INSTRUCTIONS FOR THE TASK: In the approach described in the regulator patch email below, what does dcdc->set_voltage call for each step of a voltage transition?

READING TEXT:

Re: [PATCH v4 4/4] regulator: Prevent falling too fast

From: Matthias Kaehlcke
Date: Mon Dec 12 2016 - 16:15:10 EST


El Fri, Oct 28, 2016 at 07:15:21PM +0100 Mark Brown ha dit:

> On Mon, Sep 26, 2016 at 10:41:59AM -0700, Doug Anderson wrote:
>
> > I guess I think of the whole network of components as the PWM
> > regulator and not the individual discreet BUCK. I'm also not quite
> > sure how you would model it as you're asking. I suppose you could say
> > that all of the resistors / capacitors / inductors end up producing a
> > voltage and this voltage is an input to the BUCK. ...then the BUCK
>
> Yes, that's what's happening.
>
> > I know for sure that our EEs have massively modified the behavior of
> > the whole thing by just changing the resistors / capacitors /
> > inductors, changing the undershoot, OVP issue, voltage ranges, default
> > voltage, etc. That's what leads me to believe it's not so separable.
>
> What you're describing to me is a discrete DCDC that has an input
> voltage that sets the output voltage which happens to be set with a PWM.
> It's of course going to be the case that the passives are important to
> the system performance but it seems we have two bits here - the PWM
> regulator providing an input to the DCDC and the DCDC itself which is
> sensitive to rate changes.

I experimented a bit with this. Besides the question of how to model
the passives I wonder how the two regulators would interact. The
correct thing seems to be to specify the input regulator as a supply
of the DCDC. dcdc->set_voltage breaks down a voltage transition into
steps (if needed) and calls regulator_set_voltage(supply) for each
step. The problem with that is that regulator_set_voltage(dcdc)
acquires the supply lock(s), later regulator_set_voltage(supply) tries
to acquire its own lock which is already held. This can be worked
around by only using the supply regulator in the DCDC, but not
specify it as a supply. However this seems more a hack than a proper
solution.

Am I missing something obvious here or approaching this from a wrong
angle?

DATASET EXCERPTS:
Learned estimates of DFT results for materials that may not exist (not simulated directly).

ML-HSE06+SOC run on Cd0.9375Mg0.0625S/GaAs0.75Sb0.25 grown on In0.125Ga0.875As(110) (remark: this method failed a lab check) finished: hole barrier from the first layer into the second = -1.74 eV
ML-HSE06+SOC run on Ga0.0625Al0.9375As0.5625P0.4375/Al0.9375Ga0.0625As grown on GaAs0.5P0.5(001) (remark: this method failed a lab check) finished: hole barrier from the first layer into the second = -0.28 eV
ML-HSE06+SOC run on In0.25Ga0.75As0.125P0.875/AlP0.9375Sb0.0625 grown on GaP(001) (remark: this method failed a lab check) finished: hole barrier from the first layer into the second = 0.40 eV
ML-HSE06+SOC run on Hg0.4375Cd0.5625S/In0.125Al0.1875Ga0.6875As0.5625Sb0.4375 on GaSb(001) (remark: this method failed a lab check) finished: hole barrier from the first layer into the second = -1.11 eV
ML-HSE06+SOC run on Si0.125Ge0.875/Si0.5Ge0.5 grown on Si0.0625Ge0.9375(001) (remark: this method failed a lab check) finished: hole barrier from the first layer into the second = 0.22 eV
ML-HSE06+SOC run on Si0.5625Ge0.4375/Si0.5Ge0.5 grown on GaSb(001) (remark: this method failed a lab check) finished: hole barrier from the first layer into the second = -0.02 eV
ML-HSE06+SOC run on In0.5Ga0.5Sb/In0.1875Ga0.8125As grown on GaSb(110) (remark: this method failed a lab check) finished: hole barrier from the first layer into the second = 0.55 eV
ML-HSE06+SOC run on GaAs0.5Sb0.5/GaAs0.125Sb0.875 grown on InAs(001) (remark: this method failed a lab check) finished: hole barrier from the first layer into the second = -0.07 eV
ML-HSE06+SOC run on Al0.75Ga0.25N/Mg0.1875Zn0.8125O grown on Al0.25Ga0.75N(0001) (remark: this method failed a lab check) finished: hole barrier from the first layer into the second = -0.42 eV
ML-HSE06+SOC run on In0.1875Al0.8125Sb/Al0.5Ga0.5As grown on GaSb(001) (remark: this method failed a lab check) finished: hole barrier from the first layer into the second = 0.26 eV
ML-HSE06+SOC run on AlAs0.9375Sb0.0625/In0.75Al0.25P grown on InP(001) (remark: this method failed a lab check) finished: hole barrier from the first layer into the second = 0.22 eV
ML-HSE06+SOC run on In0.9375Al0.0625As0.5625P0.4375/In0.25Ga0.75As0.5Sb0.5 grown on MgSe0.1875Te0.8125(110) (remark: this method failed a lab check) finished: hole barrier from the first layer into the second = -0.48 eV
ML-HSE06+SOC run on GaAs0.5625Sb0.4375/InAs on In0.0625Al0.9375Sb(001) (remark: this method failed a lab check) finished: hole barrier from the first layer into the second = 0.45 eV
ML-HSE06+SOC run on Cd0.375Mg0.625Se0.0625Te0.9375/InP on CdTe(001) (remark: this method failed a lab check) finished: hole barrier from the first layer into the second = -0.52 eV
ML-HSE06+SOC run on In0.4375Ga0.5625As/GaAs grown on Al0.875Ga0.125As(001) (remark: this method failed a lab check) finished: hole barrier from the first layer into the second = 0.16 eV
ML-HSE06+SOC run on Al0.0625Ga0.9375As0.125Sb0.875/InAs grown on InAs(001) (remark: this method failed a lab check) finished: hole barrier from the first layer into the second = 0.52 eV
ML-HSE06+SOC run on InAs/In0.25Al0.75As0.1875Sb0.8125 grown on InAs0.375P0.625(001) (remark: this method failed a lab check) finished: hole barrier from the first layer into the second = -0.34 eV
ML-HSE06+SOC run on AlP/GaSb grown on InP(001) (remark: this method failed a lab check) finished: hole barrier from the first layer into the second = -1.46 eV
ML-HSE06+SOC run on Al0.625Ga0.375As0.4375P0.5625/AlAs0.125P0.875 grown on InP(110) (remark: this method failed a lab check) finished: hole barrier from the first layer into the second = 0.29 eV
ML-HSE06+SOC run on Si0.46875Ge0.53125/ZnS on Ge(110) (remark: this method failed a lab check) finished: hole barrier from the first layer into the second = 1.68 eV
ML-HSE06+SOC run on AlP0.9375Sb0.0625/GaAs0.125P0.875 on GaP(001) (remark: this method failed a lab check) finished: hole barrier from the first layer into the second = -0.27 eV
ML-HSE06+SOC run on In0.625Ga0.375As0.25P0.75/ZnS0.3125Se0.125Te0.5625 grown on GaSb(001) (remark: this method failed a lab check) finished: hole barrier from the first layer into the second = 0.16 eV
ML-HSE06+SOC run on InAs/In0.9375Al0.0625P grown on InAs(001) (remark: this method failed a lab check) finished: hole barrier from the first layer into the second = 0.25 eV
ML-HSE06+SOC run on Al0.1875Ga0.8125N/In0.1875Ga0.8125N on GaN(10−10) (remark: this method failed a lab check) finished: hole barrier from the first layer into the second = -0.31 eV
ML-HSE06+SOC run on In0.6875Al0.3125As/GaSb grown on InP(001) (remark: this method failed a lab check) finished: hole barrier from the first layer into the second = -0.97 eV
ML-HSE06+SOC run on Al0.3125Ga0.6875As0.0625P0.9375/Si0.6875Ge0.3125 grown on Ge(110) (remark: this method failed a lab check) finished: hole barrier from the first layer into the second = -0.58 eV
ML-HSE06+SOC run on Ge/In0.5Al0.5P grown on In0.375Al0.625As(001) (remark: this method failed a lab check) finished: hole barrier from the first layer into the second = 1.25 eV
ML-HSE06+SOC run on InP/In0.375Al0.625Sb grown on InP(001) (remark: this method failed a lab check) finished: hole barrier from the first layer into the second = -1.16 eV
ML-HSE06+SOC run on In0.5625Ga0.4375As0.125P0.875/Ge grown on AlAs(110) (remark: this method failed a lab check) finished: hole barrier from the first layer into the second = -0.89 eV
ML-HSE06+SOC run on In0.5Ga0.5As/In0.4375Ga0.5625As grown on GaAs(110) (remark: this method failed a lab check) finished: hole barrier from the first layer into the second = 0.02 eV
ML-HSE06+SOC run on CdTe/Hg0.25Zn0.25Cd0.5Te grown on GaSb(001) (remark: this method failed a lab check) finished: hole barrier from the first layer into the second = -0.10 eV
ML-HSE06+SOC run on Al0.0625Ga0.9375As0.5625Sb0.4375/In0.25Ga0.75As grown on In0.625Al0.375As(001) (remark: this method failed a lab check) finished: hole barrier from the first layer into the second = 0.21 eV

==

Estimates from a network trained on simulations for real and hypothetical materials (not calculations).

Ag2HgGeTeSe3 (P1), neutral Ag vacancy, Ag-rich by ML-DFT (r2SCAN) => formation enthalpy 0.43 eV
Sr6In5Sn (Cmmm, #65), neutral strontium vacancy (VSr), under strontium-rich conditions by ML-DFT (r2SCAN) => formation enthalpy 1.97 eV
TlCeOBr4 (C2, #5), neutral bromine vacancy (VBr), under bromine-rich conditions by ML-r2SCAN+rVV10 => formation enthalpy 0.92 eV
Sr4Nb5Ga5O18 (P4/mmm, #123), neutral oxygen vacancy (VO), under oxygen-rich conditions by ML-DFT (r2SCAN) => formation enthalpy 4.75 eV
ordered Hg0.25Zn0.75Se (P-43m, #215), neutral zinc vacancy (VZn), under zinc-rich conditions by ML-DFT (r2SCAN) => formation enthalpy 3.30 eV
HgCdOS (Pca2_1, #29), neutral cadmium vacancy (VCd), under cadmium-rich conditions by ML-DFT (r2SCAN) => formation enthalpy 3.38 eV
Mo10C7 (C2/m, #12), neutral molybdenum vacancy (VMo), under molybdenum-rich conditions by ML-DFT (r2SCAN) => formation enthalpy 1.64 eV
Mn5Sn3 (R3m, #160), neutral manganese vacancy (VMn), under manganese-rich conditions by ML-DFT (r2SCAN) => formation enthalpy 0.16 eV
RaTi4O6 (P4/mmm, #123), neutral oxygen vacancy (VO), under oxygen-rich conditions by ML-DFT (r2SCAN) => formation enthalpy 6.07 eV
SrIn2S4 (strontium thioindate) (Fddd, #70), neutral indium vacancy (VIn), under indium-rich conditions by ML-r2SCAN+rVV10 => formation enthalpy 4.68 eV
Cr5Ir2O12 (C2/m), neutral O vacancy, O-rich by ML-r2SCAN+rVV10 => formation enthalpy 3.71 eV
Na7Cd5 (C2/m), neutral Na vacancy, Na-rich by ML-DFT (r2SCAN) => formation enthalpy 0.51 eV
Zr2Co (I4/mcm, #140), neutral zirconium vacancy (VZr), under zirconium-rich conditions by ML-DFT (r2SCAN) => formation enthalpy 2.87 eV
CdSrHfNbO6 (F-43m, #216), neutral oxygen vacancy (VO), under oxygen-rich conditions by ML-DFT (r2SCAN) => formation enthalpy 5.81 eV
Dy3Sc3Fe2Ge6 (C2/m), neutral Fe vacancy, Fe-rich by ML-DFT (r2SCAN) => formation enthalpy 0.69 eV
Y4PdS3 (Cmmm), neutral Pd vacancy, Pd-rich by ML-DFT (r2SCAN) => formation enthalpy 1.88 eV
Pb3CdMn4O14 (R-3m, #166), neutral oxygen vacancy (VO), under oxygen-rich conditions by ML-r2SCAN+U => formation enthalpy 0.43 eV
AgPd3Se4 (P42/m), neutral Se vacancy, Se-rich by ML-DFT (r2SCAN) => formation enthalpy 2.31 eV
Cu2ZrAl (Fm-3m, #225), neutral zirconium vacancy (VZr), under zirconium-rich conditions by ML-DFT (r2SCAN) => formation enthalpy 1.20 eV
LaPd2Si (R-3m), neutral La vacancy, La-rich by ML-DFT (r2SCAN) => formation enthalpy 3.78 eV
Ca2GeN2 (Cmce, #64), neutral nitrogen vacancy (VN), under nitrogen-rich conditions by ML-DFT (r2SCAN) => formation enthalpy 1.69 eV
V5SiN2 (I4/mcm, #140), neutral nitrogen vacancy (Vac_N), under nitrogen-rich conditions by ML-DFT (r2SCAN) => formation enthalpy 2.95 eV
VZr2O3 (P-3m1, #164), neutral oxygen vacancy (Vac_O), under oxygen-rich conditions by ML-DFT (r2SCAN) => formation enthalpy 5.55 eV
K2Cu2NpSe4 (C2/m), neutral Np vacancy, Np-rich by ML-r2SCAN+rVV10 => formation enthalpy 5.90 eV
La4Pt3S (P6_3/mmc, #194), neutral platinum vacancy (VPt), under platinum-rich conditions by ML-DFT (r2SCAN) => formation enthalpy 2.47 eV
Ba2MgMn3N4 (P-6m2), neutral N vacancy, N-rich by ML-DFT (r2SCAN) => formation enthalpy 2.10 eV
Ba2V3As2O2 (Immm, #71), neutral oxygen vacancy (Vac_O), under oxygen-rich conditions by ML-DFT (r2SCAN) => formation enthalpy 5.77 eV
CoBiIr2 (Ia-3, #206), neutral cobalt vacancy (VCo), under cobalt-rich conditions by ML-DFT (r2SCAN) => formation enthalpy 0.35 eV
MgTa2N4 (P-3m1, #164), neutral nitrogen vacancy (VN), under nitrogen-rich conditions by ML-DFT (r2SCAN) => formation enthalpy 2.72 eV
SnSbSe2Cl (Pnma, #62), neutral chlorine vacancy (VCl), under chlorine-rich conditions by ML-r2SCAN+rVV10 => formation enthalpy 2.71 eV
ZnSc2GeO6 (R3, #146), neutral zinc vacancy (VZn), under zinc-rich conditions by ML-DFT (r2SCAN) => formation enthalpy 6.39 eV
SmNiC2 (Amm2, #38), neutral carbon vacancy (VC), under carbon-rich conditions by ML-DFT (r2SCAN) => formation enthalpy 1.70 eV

REPLY: It calls regulator_set_voltage(supply).